The kingdom of Jesus Christ is God’s last move to fulfill His purpose in creation.  Developing as a son of God with Jesus as our role model is the only program.  If we want to be a part of God’s eternal household, we must accept Jesus as our king; that is, our sovereign ruler of our life.  We must enter God’s kingdom by the new birth whether we be Jew or Gentile.
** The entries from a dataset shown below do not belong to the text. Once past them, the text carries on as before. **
First-principles data

| Crystal | Symmetry | System | Theory | Remark | Result | experiment |
|---|---|---|---|---|---|---|
| SnSe2 | R-3m | at a pressure of 3 GPa | vdW-DF3-opt1 | without LO-TO splitting | top zone-centre optical mode 242 cm⁻¹ | - |
| ordered PbGe0.5Sn0.5 | Pmm2 | - | rev-vdW-DF2 | - | formation energy 0.24 eV per atom | - |
| KCsAsH | P3m1 | - | LDA | doubtful: it relaxed to a cell whose proportions differ from the given one's by over 8% | hole effective mass (harmonic mean over directions) 1.224 m_e | - |
| AlNi2 | Fd-3m | - | GGA-PBEsol | - | average volume per atom 11.8 Å³ per atom | - |
| Zr2SiPTe2 | P-4m2 | - | rVV10 | - | formation energy -0.82 eV per atom | - |
| BiCu2LiS4 | I-42m | - | PET-MAD-S 1.6 (machine-learned potential) | - | frequency of the lowest Γ-point optical mode (negative values denote imaginary frequencies) 73.63 cm⁻¹ | - |
| CrB-type YGe | - | - | SG4 | - | theoretical band gap E_g 0.00 eV | band gap 0 eV (metallic, no gap) |
| Al2AgAsTe2 | I-4m2 | - | PET-MAD-S 1.6 (machine-learned potential) | - | frequency of the lowest Γ-point optical mode (negative values denote imaginary frequencies) 39.80 cm⁻¹; lattice thermal conductivity at 300 K, averaged over x, y and z 3.114 W/m·K; lattice thermal conductivity κ_⊥ (normal to c) at 300 K 3.840 W/m·K; isotopically pure lattice thermal conductivity κ_pure at 300 K, averaged over x, y and z 3.144 W/m·K | - |
| AuCoS2 | R-3m | - | SCAN | doubtful: it includes the strain energy of another functional's geometry | formation energy -0.52 eV per atom | - |
| Li3ClI2 | Imm2 | - | r²SCAN | - | theoretical band gap E_g 4.78 eV | - |
| TeSeO6 | Pnn2 | - | MACE-MPA-0 (machine-learned potential) | - | formation energy -0.68 eV per atom | - |
| RaAs2O6 | P-31m | - | r²SCAN | without LO-TO splitting | top zone-centre optical mode 745 cm⁻¹ | - |
| ScGe2SbSe5 | Cm | - | GGA-PBEsol | - | formation energy -0.62 eV per atom | - |
| Cs2KRbCa4Sb4 | I4mm | - | optB88-vdW | - | bulk modulus B 19 GPa | - |
| α-Mg3Sb2 | - | +1% [0001] uniaxial strain | PBEsol+D3 | - | theoretical band gap E_g 0.21 eV | unstrained Mg3Sb2 (P-3m1): band gap 0.82 eV (0 K) |
| SnCaAs2O8 | C2/m | - | r²SCAN | doubtful | hole effective mass (harmonic mean over directions) 2.123 m_e | - |
| PtMnTiHf | P4mm | - | WC | - | N(E) within ~0.2 eV of E_F 0.653 states/eV per atom; ⟨v_F⟩ 3.780 10⁵ m/s | - |
| InLuSe2 | R3m | - | HSE06 | - | theoretical band gap E_g 1.06 eV | - |
| CaCdO2 | R-3m | - | GGA-PBEsol | - | electron band mass 0.29 m_e | - |
| Zn2Pd3Ti | P4/mmm | - | r2SCAN+D3(BJ) | - | magnetic moment per atom 0.13 μ_B/atom | - |
| TaPd3 | Pmmn | on the lattice of TaNi3 | r²SCAN | - | frequency of the lowest Γ-point optical mode (negative values denote imaginary frequencies) 152.0 cm⁻¹ | - |
| NiRu2 | P-3m1 | +0.8% (0001) biaxial strain | TM | - | N(E) within ~0.2 eV of E_F 1.437 states/eV per atom; ⟨v_F⟩ 3.532 10⁵ m/s; energy relative to the unstrained structure 3.043 meV per atom; mean biaxial stress (tension positive) 5.054 GPa | - |
| LiCu3TiSe4 | P-43m | - | r²SCAN | - | frequency of the lowest Γ-point optical mode (negative values denote imaginary frequencies) 69.04 cm⁻¹ | - |
| KYS2 | P-3m1 | - | HSE06 | - | average volume per atom 26.2 Å³ per atom | KYS2 (R-3m): volume 25.54 Å³/atom (293 K, diffraction) |
| Pd3Rh | I4/mmm | using the RhCu3 cell parameters | LDA+SOC | - | N(E) within ~0.2 eV of E_F 1.617 states/eV per atom | - |
| PbSn2Ir3 | R32 | - | r2SCAN+SOC | - | N(E) within ~0.4 eV of E_F 0.515 states/eV per atom; IrSn–IrPb mixing energy (P63/mmc endmembers as reference) 2.790 meV per atom | - |
| Rh2NiTi3 | P4/mmm | - | GGA-PBEsol | - | bulk modulus B 198 GPa | - |
| AuCa2As | Fm-3m | - | HSE06 | - | frequency of the lowest Γ-point optical mode (negative values denote imaginary frequencies) 63.14 cm⁻¹ | - |
| ordered RuAl0.75In2.25 | P1 | -1.2% (001) biaxial strain | r2SCAN+D3(BJ)-ATM | - | theoretical band gap E_g 0.00 eV | - |
| InGa2AsSb2 | Imm2 | +4.5% [001] uniaxial strain | r²SCAN | - | average volume per atom 29.3 Å³ per atom | - |
| CaBa2F6 | Immm | - | GGA-PBEsol | - | frequency of the lowest Γ-point optical mode (negative values denote imaginary frequencies) 83.27 cm⁻¹; mean high-frequency relative permittivity 2.411; zero-frequency electronic refractive index (directional average) 1.553 | - |
| NbCo2Cu | Fm-3m | +1.5% biaxial strain in the (001) plane | r²SCAN | - | density 9.274 g/cm3; mean nearest-neighbour distance 2.518 angstrom; shortest Nb nearest-neighbour distance 2.518 angstrom; largest Nb–ligand distance in the first coordination shell 2.518 angstrom; out-of-plane strain ε_⊥ for the (001) orientation -2.128 % | - |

For He Himself is our peace, who made both groups into one, and broke down the barrier of the dividing wall.
Eph. 2:14

So then you are no longer strangers and aliens, but you are fellow-citizens with the saints, and are of God’s household.  Eph. 2:19

The mystery about the mass of Gentile people and their rejection by God in Abraham’s time has now been solved for those who let Jesus reign in our lives.  It is “Christ in you the hope of glory.”  (Col. 1:27).  This is also the answer for the problems of the Jews.

Questions for Discussion

  1. Who created the division between the Jew and the Gentile?  Why?
  2. What is God’s program to make the two groups into one?
  3. What was different about the Jews’ relationship to God as His children and Christians’ relationship?
  4. How did the Gentiles come to worship other gods?
  5. How is the mystery surrounding the Gentiles revealed?
  6. How does the first ten chapters of Acts relate to the parables in our text?
  7. What prompted Jesus to give the parable about the great supper recorded by Luke?
  8. List some things that interested the Jews more than the kingdom of God.
  9. What did many Gentiles realize about themselves that most Jews did not personally accept?
  10. From which nations does God call His sons today?
  11. Explain how Romans 15:8-12 relates to this lesson.
  12. When did God make His decision to call the Gentiles as His children?